What Stroll Has Actually Been Saying
Stroll’s complaints are not new. He spent last summer telling anyone who’d listen that the 2026 rules were a mistake, calling the direction “a bit sad” and dismissing the championship as more “science project” than racing . His core gripe is that the new power units, which split power roughly fifty-fifty between internal combustion and battery power, have forced teams to focus on energy harvesting over all-out pace.
What he wants instead is, in his words, “light, nimble, fast cars with a lot of downforce” and a championship that’s less about software-managed energy harvesting. He’s also gone further and accused the rest of the grid of staying quiet for self-interested reasons, suggesting a lot of drivers privately agree but can’t speak out due to political reasons.
For the Miami weekend specifically, he’s reiterated that the cars are still nowhere near where he thinks F1 should be, even with the FIA’s emergency package now in force.
“I think it’s fundamentally, just, so flawed,” he said according to Jon Noble on X (below). “F1 is not so fun to drive. I drove other cars over the break, I tested some F3 cars, and it’s like 1,000 times more fun and better to drive, because you have your right foot, you give what you want and you get what you want.”
Talking on how F1 has defended itself so far this season, he was relentless in his comments:
“F1’s a business and they want to protect their business and make it look good, and we’re drivers and we know what it feels like to drive good cars! So there’s two different perspectives on it.
“People are watching the sport no matter what, and watching the Netflix, turning on F1 – so F1 is happy. But the drivers, the fans, the people that really know about racing, know what it was before, the drivers that know what it’s like to drive really good, proper cars.
“There’s no hiding from the fact that right now it’s not as good as it can be. It’s far from as good as it can be.”
The Rule Tweaks Stroll Doesn’t Think Go Far Enough
The reason this is landing in Miami and not somewhere else is that F1 used the unscheduled five-week break, caused by the cancellation of the Bahrain and Saudi Arabian rounds, to address a growing pile of driver complaints.
After two discussions with technical chiefs, a meeting between the FIA, F1, the teams and power unit manufacturers worked through how the technical regulations could be improved based on the opening three rounds, ahead of the Miami Grand Prix.
The changes come down to energy management, for the most part.

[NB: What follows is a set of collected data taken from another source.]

monoclinic hafnium oxide, Cr substitutional on Hf (CrHf), total spin moment of 3 μB in the -1 charge state and 4 μB in the -2 charge state
functional: DFT-HSE06
remark: such energies were too low in their lab check
vertical optical ionization energy, electron to the conduction band, initial charge state -2: 3.28 eV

DFT results

Calculations on SrCp2 adsorbed on bare Cu(111) (coverage 1.14 per nm², intact) with r2SCAN+rVV10 yield a minimum Sr-Cu distance between adsorbate Sr and surface Cu of 3.03 Å, a minimum C-Cu distance between adsorbate C and surface Cu of 2.32 Å, a maximum change in Sr–C bond length upon adsorption of 0.206 Å, a largest change in C-C bond length on adsorption of -0.021 Å and a maximum change in C–H bond length upon adsorption of 0.019 Å.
{"formula": "UMn6Ge6", "sg": "Immm", "xc": "r2SCAN", "smallest cell that fits Si(111) within 2% [Å²]": 218, "strain at the best simple match to Si(111) [%]": 17.9}
{"formula": "ZrFe4Si2", "sg": "Pnnm", "xc": "r2SCAN", "smallest cell that fits Si(111) within 2% [Å²]": 205, "strain at the best simple match to Si(111) [%]": 3.7}
{"formula": "Fe3In", "sg": "Pmmn", "xc": "r2SCAN", "smallest cell that fits Si(111) within 2% [Å²]": 116, "strain at the best simple match to Si(111) [%]": 8.8}
{"formula": "beta-FeSi2", "xc": "r2SCAN", "smallest cell that fits Si(111) within 2% [Å²]": 154, "strain at the best simple match to Si(111) [%]": 6.9}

Computed values

Crystal, Space group, Case, Theory, Cell volume per atom [Å^3/atom]
Mo2VReS8, Pmm2, -2.4% biaxial strain in the (010) plane, r²SCAN+D3(BJ), 16.6
As1 In3 P1 Sb1, Imm2, (001)-plane biaxial strain: +1.5%, TPSS, 30.7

gas-phase dissociation Mo(NtBu)2Cl2 → Mo(NtBu)Cl2 + NtBu by PBE0-D3(BJ)//ωB97X-D3(BJ) (remark: not checked against measurements; the double hybrid and the other functionals disagree) -> bond strength (BDE, 0 K) 4.29 eV
dicobalt hexacarbonyl tert-butylacetylene adsorbed on Mo(110), with half a layer of O in threefold hollows (2×1), non-dissociative adsorption, θ = 0.55 nm⁻² by rev-vdW-DF2 (remark: not checked against measurements; at best metastable, as a reacted form is lower in r2SCAN+rVV10) -> energy of adsorption, negative when adsorption is favorable -1.32 eV
amorphous In-Ga-Zn oxide (In:Ga:Zn = 2:2:1), O atom (bonded to 1 In, 1 Ga and 2 Zn; 3.70 Å from the defect) at interstitial H (charge -1; as a hydroxyl; nearest metals Zn at 2.4 Å, In at 2.7 Å, In at 2.8 Å, Ga at 2.9 Å and In at 3.1 Å) by LAK on r²SCAN geometries (remark: such values missed their lab check; a learned potential made the glass; metals trap two of the electrons, and in HSE06 such forms are almost never as stable as charge +1) -> ¹⁷O quadrupolar coupling constant C_Q 3.59 MHz
amorphous InGaZnO4 of low density (5.53 g/cm³), O atom (of a hydroxyl; neighbours Zn at 1.87 Å (which has 4 O), Zn at 1.93 Å (4 O); H at 0.989 Å; 0.99 Å from the defect) at interstitial H (charge +1; as a hydroxyl; nearest metals Zn at 2.4 Å, Zn at 2.5 Å, Zn at 2.7 Å, In at 3.1 Å and Ga at 3.4 Å), 1 eV broadening, energy scale calibrated to ZnO's measured peak by r²SCAN with a full core hole (remark: such values missed their lab check; a learned potential made the glass; includes a lasting rearrangement of the glass) -> O K-edge onset energy (σ = 0.25 Mb) 533.01 eV, absorption-weighted mean photon energy ⟨E⟩ at the O K edge from 528 to 548 eV 539.83 eV, E_peak (O K-edge XAS, peak 1 of 2) 535.7 eV, O K-edge absorption peak energy (2nd of 2 peaks) 539.1 eV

Calculated properties

formula; symmetry; system; theory; calculated band gap Eg [eV]; experimental value
2H-WSSe; P63mc, #186; -; HSE06@PBE; 1.37; WSSe (P3m1): optical gap = 1.84 eV (film, 1 layer, photoluminescence band centre)
(11-20)-oriented rhombohedral ordered AlP0.5Sb0.5 surface; R3m, #160; 14.4 Å thick layer; HSE06; 0.86; -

The FIA and F1 stakeholders agreed to reduce maximum permitted recharge from 8MJ to 7MJ per lap and increase peak superclip power from 250kW to 350kW , the goal being to keep drivers flat on the throttle for longer and cut down on the lift-and-coast that turned the first three qualifying sessions into a spectator’s nightmare. There’s also a new “low power start detection system” that the FIA will test from Miami onwards, capable of identifying cars with abnormally low acceleration shortly after clutch release , after Oliver Bearman’s near-miss with Franco Colapinto in Japan flagged how dangerous the closing-speed differentials had become.
Whether Stroll is right is a a question we’re all asking. Aston Martin sit seventh in the constructors’ standings, the AMR26 has been comfortably outside the points on pace for a long time, and Stroll’s qualifying record recently is one of the worst on the grid.
It’s easier to call the regulations a science project when the experiment isn’t going well for you. But the fact remains that Verstappen, Leclerc and Perez are saying broadly the same thing, and they don’t all share the same excuse.